Most companies in the US are small businesses, owned by either a single person or a couple of individuals. What happens when the sole owner or an individual owner dies? Did they have a will? Were there provisos in the management agreement (should it be an LLC/Partnership) that defines continuity?
Without one, the company will remain in limbo for an extended period until the will is probated, and if no will, that time will be extended as different interests vie for rights to the estate. What will your business do?
Even if there is a management agreement, you may not be out of the woods. Who drew up the agreement? Who checked your agreement? Does the agreement cover all contingencies?
When a management agreement failed
I consulted as the CFO for a family-owned business that had a management agreement. The family members met with their attorney in “secret” and created a management agreement with proviso should one of the members of the Limit Liability Corporation die. They signed the agreement and gave it to me to file a copy in the company filing cabinet in a sealed envelope.
They didn’t ask me to comment on the draft. They didn’t ask our public CPA firm to comment. They knew better. As you can probably realize they left something out. It was a small issue, but it cost the surviving partner a tremendous amount of time, energy, money and strained familial relationships.
The member who died, died intestate. The management agreement, as far as the LLC was concerned spelled out distribution of the deceased members equity. For those who have sold or purchased businesses, a valuation was necessary to determine that dollar amount.

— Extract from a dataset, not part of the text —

tetragonal Hf3GeO8 (I-42m), O interstitial, under the most favorable growth conditions for the defect | ML-r2SCAN with HSE06 band edges (remark: further charges may be stable) | defect formation energy ΔH_D,q (q = 0, E_F = E_V) 3.38 eV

Simple, you say? It should have been. The agreement has a formula to ease the calculation. The formula was logical, well defined, and well…incomplete. As Sheldon Cooper of the Big Bang Theory would say “Bazinga!” The joke was on the membership and the attorney for missing this crucial element. One that a third set of eyes (financial) would have caught.
Their algorithm for valuation only covered increasing sales/revenue over time. It never dawned on them that the company could go into a slump, for whatever reason. That caused the valuation to be way too high, and hence the legal fights over “what was the true valuation”.
Moral of the story
The ownership of any company (especially privately owned) need not only Last Wills & Testaments, but where applicable, Management Agreements. The sections dealing with business assets needs not only written to protect the wishes of the individual but double-checked for both permutations and the law of unintended consequences.
Don’t put off for tomorrow what can be started today, especially in these times.